Source text:
Those charges later were dismissed.

Both men deny Jarrett's account of the incident and claim he resisted arrest and had to be physically restrained.

The original lawsuit also named then-Sheriff Steve Frisbie and the McMinn County government, both of which have been removed from the lawsuit.

Murray still works at the department. Scott transferred to the Niota Police Department, where he was indicted in 2012 along with Sgt. Keith McCarter on official oppression charges in a separate incident. That altercation took place in June 2011 and also involved a traffic stop and involved an alleged beating of a motorist resisting arrest.

The charges against both officers later were dropped. In August 2013 both officers were fired from the Niota Police Department.

Neither Scott's subsequent charges nor Jarrett's criminal charges related to the stop will be shared with the jury after pretrial rulings by U.S. District Judge Curtis Collier on requests to limit evidence.

Jarrett's attorneys, Patrick Looper and Russell Greene, are asking for $2 million in compensatory damages for their client's injuries and for punitive damages to be determined by a jury.

Looper, Greene and attorney for McMinn County Arthur Knight III are all Knoxville-based. The men told Collier on Wednesday that they expected the trial could take as few as two days. It is scheduled to begin Monday morning with jury selection.

Set of tasks:
(a) Check each statement against the text on Jarrett's lawsuit. Reply yes if it agrees and no if it does not, and quote the deciding words each time. (i) Murray no longer works at the department. (ii) The altercation of June 2011 involved a traffic stop. (iii) The punitive damages are to be determined by a jury.
(b) According to the text on Jarrett's lawsuit, how much are Jarrett's attorneys asking for in compensatory damages?

Data shown:
First-principles data

Task: estimate the DFT (PBE) result for YAlSi(110) (space group Cmcm) (3.7 Å thin film).
Answer: surface formation energy 1.37 J/m^2

Q: What does DFT (PBEsol) give for Co2NiAl(100) (space group I4/mmm) (7.0 Å thin film)?
A: The surface formation energy is 2.55 J/m^2.

Q: What does MACE-MPA-0 (machine-learned potential) give for ordered Mg0.5Zn0.5O(110) (space group P4/mmm) (6.4 Å thin film)?
A: The surface formation energy is 0.73 J/m^2.

Q: What does SevenNet-0 (machine-learned potential) give for the (101) surface of copper(II) oxide (CuO) (space group P42/mmc) (10.3 Å thin film)?
A: The surface formation energy is 0.60 J/m^2.

Q: What does DFT (PBEsol) give for ordered Sn0.5Ge0.5O2(100) (space group Cmmm) (9.7 Å thin film)?
A: The surface formation energy is 1.24 J/m^2.

Q: What does r2SCAN meta-GGA give for CaMgGe(110) (space group F-43m) (4.8 Å thin film)?
A: The surface formation energy is 0.70 J/m^2.

Task: estimate the DFT (PBEsol) result for the (11-20) surface of FeCoSi4 (space group R-3m) (7.6 Å film) (remark: doubtful: it includes the strain energy of another functional's geometry).
Answer: surface formation energy 1.88 J/m^2

Task: estimate the SevenNet-0 (machine-learned potential) result for Y2HfO5(001) (space group Cmcm) (5.4 Å thin film).
Answer: surface formation energy 1.27 J/m^2

Task: estimate the DFT (PBEsol) result for the (010) surface of Nb6AsP5 (space group Imm2) (15.0 Å film).
Answer: surface formation energy 2.93 J/m^2

Q: What does MEAM (force field) give for face-centered cubic zirconium(001) (4.5 Å thin film)?
A: The surface formation energy is 2.35 J/m^2.
Measurements on Zr (α (hcp), P63/mmc) find a mean surface energy of 1.9 J/m².

Q: What does DFT-LDA give for ordered In0.4Al0.6As(11-20) (space group R3m) (6.2 Å thin film) (remark: doubtful: it includes the strain energy of another functional's geometry)?
A: The surface formation energy is 0.81 J/m^2.

Q: What does DFT (PBEsol) give for W3Re(0001) (space group R-3m) (5.4 Å thin film)?
A: The surface formation energy is 3.65 J/m^2.

Task: estimate the DFT (PBEsol) result for anatase-type zirconium oxide(110) (4.2 Å thin film).
Answer: surface formation energy 1.81 J/m^2
Measurements on ZrO2 (monoclinic, P21/c) find a mean surface energy of 1.9 J/m² (surface enthalpy, derived from calorimetric data).

Q: What does SevenNet-0 (machine-learned potential) give for TaWMo2(010) (space group Cmm2) (6.8 Å thin film)?
A: The surface formation energy is 2.85 J/m^2.

Q: What does PW91 give for GaVC2(11-20) (space group P63mc) (6.6 Å thin film) (remark: doubtful: it includes the strain energy of another functional's geometry)?
A: The surface formation energy is 1.79 J/m^2.

Q: What does PBEsol+D3(BJ) give for the (11-20) surface of InAl2NP2 (space group P3m1) (7.5 Å film) (remark: doubtful: it includes the strain energy of another functional's geometry)?
A: The surface formation energy is 0.61 J/m^2.

Task: estimate the DFT (PBEsol) result for the (001) surface of barium monosilicide (BaSi) (space group Cmcm) (4.1 Å thin film).
Answer: surface formation energy 0.63 J/m^2

Q: What does PET-OMat-S+D3(BJ) (machine-learned potential) give for ordered Mg0.5Cd0.5Te(11-20) (space group P3m1) (6.8 Å thin film)?
A: The surface formation energy is 0.40 J/m^2.

Q: What does DFT-LDA give for ordered In0.5Al0.5N(100) (space group Pna21) (5.7 Å thin film) (remark: doubtful: it includes the strain energy of another functional's geometry)?
A: The surface formation energy is 1.86 J/m^2.

Task: estimate the DFT-LDA result for the (110) surface of PdSe2 (space group Pa-3) (4.4 Å film) (remark: doubtful: it includes the strain energy of another functional's geometry).
Answer: surface formation energy 0.78 J/m^2

Task: estimate the Buckingham (force field) result for the (010) surface of TiO2-II (space group Pbcn) (11.2 Å film).
Answer: surface formation energy 1.84 J/m^2
When TiO2 (rutile, P42/mnm) is measured, the mean surface energy is 2.2 J/m² (anhydrous surface).

Q: What does optB88-vdW give for ordered Sc0.75In0.25N(010) (space group C2/m) (6.5 Å thin film) (remark: doubtful: it includes the strain energy of another functional's geometry)?
A: The surface formation energy is 2.50 J/m^2.

Q: What does r2SCAN+rVV10 give for the (100) surface of TiNiSi2 (space group Pmn21) (5.7 Å film) (remark: doubtful: it includes the strain energy of another functional's geometry)?
A: The surface formation energy is 1.75 J/m^2.

Q: What does EAM (force field) give for fcc elemental silver(001) (8.1 Å thin film)?
A: The surface formation energy is 0.94 J/m^2.
In experiments on Ag (Fm-3m), the mean surface energy is 1.14 J/m² (crystal-vapour).

Task: estimate the LAK result for the (110) surface of tantalum monophosphide (TaP) (space group I41md) (8.3 Å thin film) (remark: doubtful: it includes the strain energy of another functional's geometry).
Answer: surface formation energy 2.17 J/m^2

Q: What does DFT (PBEsol) give for bcc wolfram(110) (4.5 Å thin film)?
A: The surface formation energy is 3.42 J/m^2.
In the lab, W (Im-3m) shows a mean surface energy of 2.9 J/m² (crystal-vapor).

Q: What does optB86b-vdW give for the (010) surface of Pd2GeSi (space group Pmc21) (12.6 Å film) (remark: doubtful: it includes the strain energy of another functional's geometry)?
A: The surface formation energy is 1.74 J/m^2.

Task: estimate the DFT (PBEsol) result for the (001) surface of carobbiite (potassium fluoride) (13.6 Å thin film) (remark: doubtful: it includes the strain energy of another functional's geometry).
Answer: surface formation energy 0.21 J/m^2

Task: estimate the DFT (PBE) result for the (001) surface of titanium monoboride (TiB) (space group Pnma) (4.6 Å thin film).
Answer: surface formation energy 3.00 J/m^2

Task: estimate the MACE-MPA-0 (machine-learned potential) result for high-pressure rhombohedral KO3Cl(11-20) (8.6 Å thin film).
Answer: surface formation energy 0.23 J/m^2

Task: estimate the optB88-vdW result for Sr2Pb3(100) (space group P4/mbm) (12.6 Å thin film).
Answer: surface formation energy 0.57 J/m^2

Task: estimate the PET-OMat-S (machine-learned potential) result for the (100) surface of FeNiB2 (space group Pmn21) (6.1 Å film).
Answer: surface formation energy 2.79 J/m^2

Solutions to the tasks:
(a)
(i) No: "Murray still works at the department."
(ii) Yes: "That altercation took place in June 2011 and also involved a traffic stop"
(iii) Yes: "punitive damages to be determined by a jury"

(b) $2 million.